There’s no denying that I love Christmas. There is also no denying that I love the artisanal products Britain produces. We produce some of the finest drinks in the world, and we are currently in a period of growth with many wonderful new drinks coming onto the market and flourishing.
If you don’t frequent tastings and trade shows and festivals, it can be difficult to find these glorious newcomers and break away from your tried and tested favourites.
Booze is always a welcome Christmas gift, and if it isn’t, you need new friends. The following products are all exciting, of high quality, none too pricey, and are worthy of your purchase as you’re supporting British industry.
English wines are currently going from strength to strength, but I feel the one thing holding back English wines from being on everyone’s shopping list is the price point; why pay £28 for a perfectly drinkable and pleasant wine when you can buy a similar Continental wine for a third of that price? Although I have tried many pleasant English wines (to me, the word pleasant denotes a niceness, but lacks excitement) I had never tried any that excited me. I tried this Nyetimber Demi Sec the other week at a tasting evening at Majestic Mayfair, and it was outstanding.
A sweeter style of fizz, Demi Secs usually have somewhere between 33 – 50g of sugar. With a delicate bubble and perfect balance of sweetness and dryness, this Demi Sec is perfect on its own, or paired with food – and not necessarily dessert. I think it would work amazingly well with spicy Thai; the sweetness would cut through the heat.
Retailing for £34.99 (as part of a mixed six from Majestic) this is well worth every penny and is sure to delight.
White Herron British Cassis
Unlike other versions of cassis (blackcurrant liqueur), White Herron is not overly syrupy and sweet. It has a gorgeous sharpness to it and works beautifully in a glass of bubbles, which incidentally would make an ideal welcome drink at Christmas parties. There’s something festive about its lovely pinkish hue. It also works well in cocktails, adding depth and intrigue – try in a bramble.
Founded by fourth generation Herefordshire farmer Jo Hilditch, British Cassis is a sustainable product and is made with an approach similar to winemaking; the blackcurrants are picked when at their peak and fermented with champagne yeast. Hilditch believes in a product’s provenance and says that “the farm hasn’t changed much in 140 years.”

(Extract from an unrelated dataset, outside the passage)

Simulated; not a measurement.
{"formula": "Ba5Fe4S11", "space_group": "Pmn2_1", "property": "orbital make-up of the electronic states", "method": {"name": "r²SCAN+rVV10, with Löwdin's projections of the states", "program": "our DFT code", "known_error": "In our tests on 61 crystals, our DFT code and VASP agreed within 0.05 eV on a centre and 1 point on a share nine times in ten, but another choice of orbitals often changes a share by 10 to 60% of itself, and typically moves a centre by 0.1 eV, or by 0.3 for an early metal's d and 0.7 for a metal's p."}, "notes": ["Our DFT code projects the states on free atoms' orbitals, made orthogonal by Löwdin's method, and our own script averages over energy, so counts and shares are approximate.", "A shell's centre is the mean energy of the middle 80% of its filled states, over all its element's atoms, and its marks are the means around their 10% and 90% points. Its count includes its share of the bonds, so a formally empty shell has one too.", "Energies are from the valence-band top, and states are counted down to −12 eV, or −17 for Ba 5p and S 3p. A shell may have gaps between its marks, so its centre is a mean and needn't be a level. Weight in a distant band can pull a mark far out, and the centre too.", "The shares of the highest filled and the lowest empty state are means over any states that are degenerate with them. Those within 0.3 eV can differ, since a flatter band nearby can outweigh that state.", "The rest of the states lies in shells that aren't named, such as most elements' outer s, or in no orbital, as between the atoms. Most metals' empty p shells aren't projected on, so their neighbours' counts and shares take in part of that weight.", "The empty d shell of Ba is projected on for the shares, and not for the counts.", "The d shell of Ba is wide enough to take in part of the neighbours' states, so its weight in the filled states can be too high.", "These states are calculated without spin–orbit coupling, which would split Ba 5p.", "The remaining notes are on the crystal's structure and ground state.", "Without a U, the gap in r²SCAN+rVV10 of a compound with moments on an open d shell can be several times too narrow.", "r²SCAN+rVV10 can choose the wrong magnetic order, or give one to a crystal that really has none."], "caution": "The crystal's structure or ground state is in some doubt; see the notes after the results.", "structure": {"cell": {"a": 16.023, "b": 7.24, "c": 8.852}, "sites": [["Ba", "2a", 0, 0.0283, 0], ["Ba", "4b", 0.1729, 0.5253, 0.241], ["Ba", "4b", 0.196, 0.9792, 0.6231], ["Fe", "2a", 0, 0.0448, 0.3853], ["Fe", "2a", 0, 0.385, 0.546], ["Fe", "4b", 0.117, 0.523, 0.8508], ["S", "2a", 0, 0.0892, 0.6383], ["S", "2a", 0, 0.3389, 0.2976], ["S", "2a", 0, 0.5817, 0.9752], ["S", "4b", 0.1174, 0.9345, 0.2904], ["S", "4b", 0.1184, 0.5402, 0.5957], ["S", "4b", 0.1726, 0.2555, 0.9292], ["S", "4b", 0.2023, 0.7473, 0.9232]], "relaxed_in": "r²SCAN+rVV10", "starting_structure": "a measured one from the Crystallography Open Database"}, "values": {"filled_shells": {"Ba 5p": {"electrons_per_atom": 6.0, "centre_eV": -12.31, "lower_mark_eV": -13.1, "upper_mark_eV": -11.3}, "Fe 3d": {"electrons_per_atom": 6.2, "centre_eV": -3.77, "lower_mark_eV": -5.0, "upper_mark_eV": -1.1}, "S 3p": {"electrons_per_atom": 5.1, "centre_eV": -2.2, "lower_mark_eV": -4.4, "upper_mark_eV": -0.6}}, "shares_within_0.3_eV_of_the_valence_band_top_percent": {"S 3p": 75, "Fe 3d": 18, "Ba 5d": 4, "the rest": 3}, "shares_within_0.3_eV_of_the_conduction_band_bottom_percent": {"Fe 3d": 75, "S 3p": 16, "Ba 5d": 4, "the rest": 4}, "shares_of_the_highest_filled_state_percent": {"S 3p": 80, "Fe 3d": 15, "Ba 5d": 3, "the rest": 3}, "shares_of_the_lowest_empty_state_percent": {"Fe 3d": 79, "S 3p": 13, "Ba 5d": 3, "the rest": 6}}, "ground_state": {"method": "r²SCAN+rVV10", "program": "our DFT code", "energy_above_hull_meV_per_atom": 0, "magnetic_order": "antiferromagnetic"}, "notes_on_the_results": {"notes": ["The highest energy at which Ba 5p holds most of the states is −11.82 eV, with no empty range between that and the next filled states.", "The remaining notes are on the crystal's structure and ground state.", "A non-collinear magnetic order, of which none was calculated, is likely to be lower.", "In its magnetic order, a distortion shifts atoms by up to 0.03 Å, which is averaged out in the structure that is given."]}, "run_times": {"this_property": ["Our DFT code, r²SCAN+rVV10 single point with density of states, 2 runs (80 atoms, 3×3×3 k-mesh, 140-point k-mesh for the density of states, spin-polarised): 37 min each on 16 vCPUs (AMD EPYC).", "Of these, the runs added for the analysis of the shells (methods run: r²SCAN+rVV10) used 9.9 vCPU-hours.", "Of these, the runs added for the analysis of the band edges (methods run: r²SCAN+rVV10) used 9.8 vCPU-hours.", "A calculation may also rest on runs that weren't added for it."]}}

I first tried White Herron at the Hampton Court Good Food festival in August; it was the super warm bank holiday and the festival could not have been in a more idyllic location. I think my Partner in Crime and I worked our way through the entire White Herron menu. Retailing for £19.99, a bottle will last quite a while as you only need a small amount to make big impact.
Still in the midst of our gin craze, the number of new gins that have come onto the market in the last few years is staggering. Having written my Masters thesis on the resurgence of gin in the London drinks scene two years ago, I can’t believe the scene is still on the up; I thought it would have plateaued by now… but gin is one of my favourite drinks, so I am not complaining.
I only came across McQueen (Super Premium Dry Gin) the other week at a bar in Paddington which has added a gin exploration to their menu. What struck me was its punchy juniper flavour. I find so many new artisan gins do not taste all that ginny as they pull back on the juniper, which doesn’t really interest me. I like my gins, ginny! McQueen is certainly ginny and is an ideal gin to mix with tonic as it does not get overwhelmed by it as some do. It has notes of pine forest and a robust body. Delicious!
Distilled in Callander, Scotland at Trossach’s Distillery by wife and husband team, Vicky and Dale McQueen, it launched in June 2016 after following over a hundred trial recipes. The recipe they have settled on is mighty fine indeed, and it is evident that a heap of passion and love goes into every bottle.
McQueen has won a swag of awards this year, most notably a Double Gold at the San Francisco Spirits Competition. Another striking feature of this gin, is its bottle, which has won design awards too. Deep blue ceramic with a wax sealed top. A 500ml bottle will set you back £29.95, which isn’t overly-expensive and will certainly make an impressive gift.